We know that participating in cultural activity from a young age boosts our wellbeing and helps us to develop valuable life skills.
The Scottish Government provides significant funding to support access to music and the arts for young people across Scotland. That includes the provision of £9.5 million in this financial year for the youth music initiative, which was announced just recently by my colleague Angus Robertson.
I understand that the orchestra that formed part of the Scottish Opera young company was disbanded about five years ago. However, the Scottish Opera young company is still going strong and is supported by Scottish Opera’s main orchestra.
Despite the Scottish National Party’s commitment in 2021-22 to remove fees for all pupils learning a musical instrument, data now shows that 92 per cent of pupils are missing out. Specifically in my constituency and in Dumfries and Galloway, the number of pupils learning a musical instrument has declined by almost 500; in at least one school in the constituency, music is no longer being offered as an in-school subject, despite pupil demand.

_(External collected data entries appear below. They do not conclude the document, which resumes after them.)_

The following values are all machine-learning estimates of the named functional's results, rather than calculations or measurements. Some random noise has been added.

Evaluating the pair binding energy (positive = bound) for neutral defects for a calcium–tin defect pair (Ca_Ge–Sn_Ge) in diamond-cubic germanium (No. 227) with surrogate HSE06 hybrid DFT gives about 0.8 eV.
For reference, the surrogate HSE06 hybrid DFT binding energy of the complex (> 0 is attractive) for neutral defects for Be on Si's site next to H on Si's site in diamond cubic Si (Fd-3m) is 1.9 eV.
The entry for Si$_3$N$_4$(0001) (β-silicon nitride structure) coated with Pt(001), with P at an areal density of 6.7 nm^-2 at the boundary (remark: this method failed its lab check) records the surrogate r2SCAN+rVV10 interfacial work of separation (both surfaces relaxed, impurity retained by the one that binds it more strongly) as 1.5 J/m^2.
With the surrogate HSE06 hybrid DFT functional, the complex binding energy (positive if bound) for neutral pair from neutral constituents for a N–Ta defect pair (NSi–TaGe) in zinc blende SiGe (ordered alloy) works out to 2.6 eV.
With exchange and correlation described by surrogate HSE06 hybrid DFT, the binding energy E_b (neutral pair from neutral constituents, energy cost of separating the pair) for a Ru interstitial defect neighboring substitutional Bi on the Zn site (Ru_{i}–Bi_{Zn}) in B4 ZnO is 0.6 eV.
Surrogate HSE06 hybrid DFT | one Al atom in an interstitial position attached to the Sb4V complex in diamond-cubic Ge (Fd-3m, #227) | capture energy (drop in energy on adding one neutral interstitial to the neutral cluster) | 2.8 eV

Machine-learning estimates, not calculations

{"compound": "cubic FeCo(110) on top of fcc Al(100)", "method": "estimated r2SCAN+rVV10", "separation work [J/m^2]": 4.07}
{"compound": "orthorhombic BaAg2(011) on top of cubic Ar(110)", "method": "estimated r2SCAN+rVV10", "remark": "this method failed a lab check: work of separation", "separation work [J/m^2]": 0.15}
{"compound": "hexagonal Ti2AlC(0001) on top of cubic HoTl(111)", "method": "estimated r2SCAN+rVV10", "separation work [J/m^2]": 2.93}
{"compound": "Pm-3m CuAu3(110) on I4/m Ti5Se4(100)", "method": "estimated r2SCAN+rVV10", "separation work [J/m^2]": 1.57}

Estimates for ideal, clean interfaces

Hf3Te2(001) deposited on Ba2NF(10-14) by estimated r2SCAN+rVV10 (remark: this method failed a lab check: work of separation) -> work of separation (WoS) 0.48 J/m^2
Pm-3m RuAl(100) on Fm-3m HfN(100) by estimated r2SCAN+rVV10 -> work of separation (WoS) 4.07 J/m^2
P63/mmc CrSb(10-10) on Fm-3m Ag(111) by estimated r2SCAN+rVV10 -> work of separation (WoS) 1.34 J/m^2
CrSb(0001) deposited on ZrSiSe(001) by estimated r2SCAN+rVV10 -> work of separation (WoS) 0.85 J/m^2
Cu2O(110) deposited on MnO2(100) by estimated r2SCAN+rVV10 -> work of separation (WoS) 1.45 J/m^2
Pm-3m Pd3Sn(111) on P63/mmc Ta2GaC(0001) by estimated r2SCAN+rVV10 -> work of separation (WoS) 4.27 J/m^2
Ce(111)/SrO-terminated cubic perovskite-structured SrTiO3(001) by estimated r2SCAN+rVV10 (remark: this method failed a lab check: a work of adhesion's change between two substrates) -> interfacial cleavage energy 1.56 J/m^2
AlTi4N3(0001) deposited on YMg(111) by estimated r2SCAN+rVV10 -> work of separation (WoS) 2.51 J/m^2
SrHg(100) deposited on Pt2Si(100) by estimated r2SCAN+rVV10 -> work of separation (WoS) 2.55 J/m^2
ZnRh2O4(100) deposited on MnO(100) by estimated r2SCAN+rVV10 -> work of separation (WoS) 1.79 J/m^2
PbTe(100) deposited on InBr(010) by estimated r2SCAN+rVV10 -> work of separation (WoS) 0.36 J/m^2
Hf3Te2(001) deposited on RuAl(100) by estimated r2SCAN+rVV10 -> work of separation (WoS) 2.1 J/m^2
Sr(10-11) deposited on V(110) by estimated r2SCAN+rVV10 -> work of separation (WoS) 1.84 J/m^2
Zr2Si(101) deposited on ThGe(100) by estimated r2SCAN+rVV10 -> work of separation (WoS) 2.32 J/m^2
Ni3B(001) deposited on Mo2C(111) by estimated r2SCAN+rVV10 -> work of separation (WoS) 4.74 J/m^2
Cu(110) deposited on Ni3Si(100) by estimated r2SCAN+rVV10 -> work of separation (WoS) 4.25 J/m^2
Cr3C(001) deposited on ThN(100) by estimated r2SCAN+rVV10 -> work of separation (WoS) 2.99 J/m^2
TbAs(100) deposited on Ta2B(101) by estimated r2SCAN+rVV10 -> work of separation (WoS) 2.51 J/m^2
PtSi(100) deposited on Rb2PtCl6(111) by estimated r2SCAN+rVV10 (remark: this method failed a lab check: work of separation) -> work of separation (WoS) 0.78 J/m^2
Cmcm YGe(010) on P63/mcm Hf5Ge3(10-11) by estimated r2SCAN+rVV10 -> work of separation (WoS) 2.65 J/m^2
TiGe2(111) deposited on YSe(100) by estimated r2SCAN+rVV10 -> work of separation (WoS) 1.37 J/m^2
cubic TaN(100) deposited on CuMnAs(100) by estimated r2SCAN+rVV10 -> work of separation (WoS) 1.97 J/m^2
Ti2C(111) deposited on BaI2(001) by estimated r2SCAN+rVV10 (remark: this method failed a lab check: work of separation) -> work of separation (WoS) 1.12 J/m^2
Fm-3m Rb2Te(110) on Fm-3m CdO(100) by estimated r2SCAN+rVV10 -> work of separation (WoS) 0.41 J/m^2
Ni3Sn4(001) deposited on Zn2SnO4(001) [spinel (100)] by estimated r2SCAN+rVV10 (remark: this method failed a lab check: work of separation) -> work of separation (WoS) 1.37 J/m^2
Y3TaO7(010) deposited on FeS2(100) by estimated r2SCAN+rVV10 -> work of separation (WoS) 1.01 J/m^2
I41/a HfGeO4(001) on P-3m1 TiS2(0001) by estimated r2SCAN+rVV10 -> work of separation (WoS) 0.24 J/m^2
Fm-3m Al(110) on F-43m InAs(110) by estimated r2SCAN+rVV10 (remark: this method failed a lab check: work of separation) -> work of separation (WoS) 0.95 J/m^2
AlB2-type YSi2(10-10) deposited on Cu3Sn(021) by estimated r2SCAN+rVV10 -> work of separation (WoS) 1.97 J/m^2
KMgF3(100) deposited on ZnGa2Te4(100) by estimated r2SCAN+rVV10 -> work of separation (WoS) 0.18 J/m^2
CoAsS(010) deposited on AlAs(110) by estimated r2SCAN+rVV10 -> work of separation (WoS) 1.03 J/m^2
CrSb(10-10) deposited on bcc W(110) by estimated r2SCAN+rVV10 -> work of separation (WoS) 3.41 J/m^2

Rough figures, taken from calculations and perturbed at random.

Question: For the ML PbI2/Ti3C2Cl2 interface, what is the work per unit area to rigidly separate the interface in approximate r2SCAN+rVV10? Answer: 0.0 J m-2.
We consider Sb dissolved in Co (hcp) at 600 K, for which the approximate DFT (r2SCAN) grain boundary segregation energy for the lowest-energy site is about -0.46 eV.
[approximate r2SCAN+rVV10 with HSE06 band edges] The conduction band offset of PtSe2 with respect to ZrSe3 for PtSe2 on ZrSe3 is about -0.16 eV.
The value we adopt for the approximate PBE0 pair binding energy (positive = bound) for (Al_Sn-Zn_Sn)^- from Al_Sn^- + Zn_Sn^0 of Al on Sn's site next to Zn on Sn's site in rutile SnO2 (P42/mnm) (remark: the host may rearrange around Al_Sn–Zn_Sn(-1)) is about 0.74 eV.
Applied to the Si0.75Ge0.25-on-Si(110) heterojunction (remark: the alloy is an ordered stand-in), approximate hybrid DFT (HSE06) gives the valence band offset of Si0.75Ge0.25 with respect to Si as 0.26 eV.
The approximate DFT (r2SCAN) prediction for the 3D migration barrier of interstitial As (As_i) diffusion in orthorhombic yttrium(III) fluoride (q = -1) is 1.37 eV.
Estimated (2+/+) CTL above the VBM for H at an interstitial site paired with a substitutional Nb impurity at the Zr site (H_i–Nb_Zr) in baddeleyite (zirconium oxide) (approximate DFT (r2SCAN)): about 2.8 eV.

Surrogate-model predictions

| Compound | Space group | Case | Method | Remark | Result |
|---|---|---|---|---|---|
| monoclinic HfO2 | P2_1/c, #14 | Se on the O site paired with Cr at an interstitial site | ML-DFT-HSE06 | - | pair binding energy for Se_O^{×} + Cr_i^{•} → (Se_O–Cr_i)^{•} (positive means attraction) 0.47 eV |
| 4H-SiC | P63mc | F on Si's site next to interstitial F | ML-estimated DFT-HSE06 | shallow levels aren't counted | (0/-) thermodynamic transition level below the conduction band edge 0.51 eV |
Estimated by a model fitted to DFT

[ML-estimated HSE06] ordered Hf0.5Zr0.5O2 (Pc), In–Si complex (In_Hf–Si_Zr), atomically ordered alloy (remark: shallow levels aren't counted): (0/1+) level relative to the valence band maximum = 0.68 eV
[estimated HSE06] low quartz (SiO2), P–K complex (P_Si–K_i) (remark: shallow levels aren't counted): (0/2+) level relative to the valence band maximum = 4.36 eV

Estimates for ideal, clean interfaces

grossite CaAl$_{4}$O$_{7}$(100) deposited on tetragonal MgF$_{2}$(101) by ML-estimated r²SCAN+rVV10 => work of separation 1 J/m2
fcc Rh(100) deposited on D0a TaNi$_{3}$(010) by ML-estimated r²SCAN+rVV10 => work of separation 5.2 J/m2
sulvanite-type Cu$_{3}$VSe$_{4}$(110) deposited on cubic Ge(110) by ML-estimated r²SCAN+rVV10 => work of separation 1 J/m2
orthorhombic Cu$_{2}$SnTe$_{3}$(101) deposited on cubic PbSe(111) by ML-estimated r²SCAN+rVV10 (remark: this method failed a lab check: work of separation) => work of separation 0.4 J/m2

Surrogate-model predictions

crystal & symmetry & case & functional & result \\
\hline
wurtzite GaN & P63mc & nearest-neighbour pair of an interstitial F atom and Ta at a site normally held by Ga & ML-predicted HSE06 & reaction energy gain for Ta_Ga(+2) + F_i(-1) → Ta_Ga–F_i(+1) 1.32 eV \\
monoclinic HfO2 & P21/c & interstitial N next to interstitial N & surrogate HSE06 & fixed-charge binding energy (q = 0) 1.87 eV \\
zinc-blende GaP & - & Fe on Ga's site next to Sn on Ga's site & estimated HSE06 & reaction energy gain for Fe_Ga(-1) + Sn_Ga(+1) → Fe_Ga–Sn_Ga(0) 0.4 eV \\
Hf0.5Zr0.5O2 in hafnia's polar orthorhombic form, with Hf and Zr in alternate (001) planes & - & boron replacing a zirconium atom beside aluminum replacing a hafnium atom & ML-predicted HSE06 & binding energy in the neutral charge state 1.16 eV \\
periclase (MgO) & - & substitutional Be on the Mg site with Sc substituting for Mg as its nearest neighbour & ML-HSE06 & energy released by the reaction Be_Mg(-1) + Sc_Mg(0) → Be_Mg–Sc_Mg(-1) 0.75 eV \\
monoclinic Ga2O3 & - & complex of a N_O substitution and Nb on the Ga site & ML-HSE06 & energy released by the reaction N_O(+1) + Nb_Ga(+2) → N_O–Nb_Ga(+3) -0.72 eV \\
3C-SiC & - & B on Si's site next to Pd on Si's site & ML-estimated HSE06 & association energy for B_Si(0) + Pd_Si(0) → B_Si–Pd_Si(0) 0.65 eV \\
zinc-blende InP & F-43m & Nb_In-Ta_In complex & ML-predicted HSE06 & binding energy of the neutral pair 0.27 eV \\
alpha-quartz SiO2 & P3221 & Ga on Si's site next to Sn on Si's site & ML-estimated HSE06 & fixed-charge binding energy for Ga_Si(+1) + Sn_Si(0) → Ga_Si–Sn_Si(+1) 0.17 eV \\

I am happy to work across the board with any organisations, including our local authorities, to look at more ways in which we can ensure that our young people get access to music tuition and all that comes with it. That is why investment in the youth music initiative is incredibly important.
That investment is delivering on our commitment to expand our support to other art forms—it covers art forms other than music—and it ensures that the youth music initiative is used well by local authorities.
We need to ensure that the investment is targeted in a way that supports children and young people’s health, wellbeing and personal development through the arts and their creative activity. I am happy to work with any local authority or organisation that is working on that. Recently, I met the chair of the Convention of Scottish Local Authorities’ wellbeing board to reinstate the work of the culture chairs committee. We will be meeting soon, so I will raise the matter there.
Instrumental music tuition has been drastically reduced by some councils so that they can keep up with budget cuts, which means that thousands of children in Scotland might not have the opportunity to learn how to play a musical instrument at school. What assessment has the Scottish Government made of the impact of that on the ability of the industry to continue to recruit young musicians?
The organisations that recruit young musicians into all the different aspects of the industry are working hard to keep doing that, which is why the investment in the youth music initiative is so important.
I would be happy to work with any member from across the chamber. This does not need to be a political issue; rather, it should be about how we ensure that our children get the best out of their education. The investment in the initiative is important, and it would be great if the Opposition would welcome it.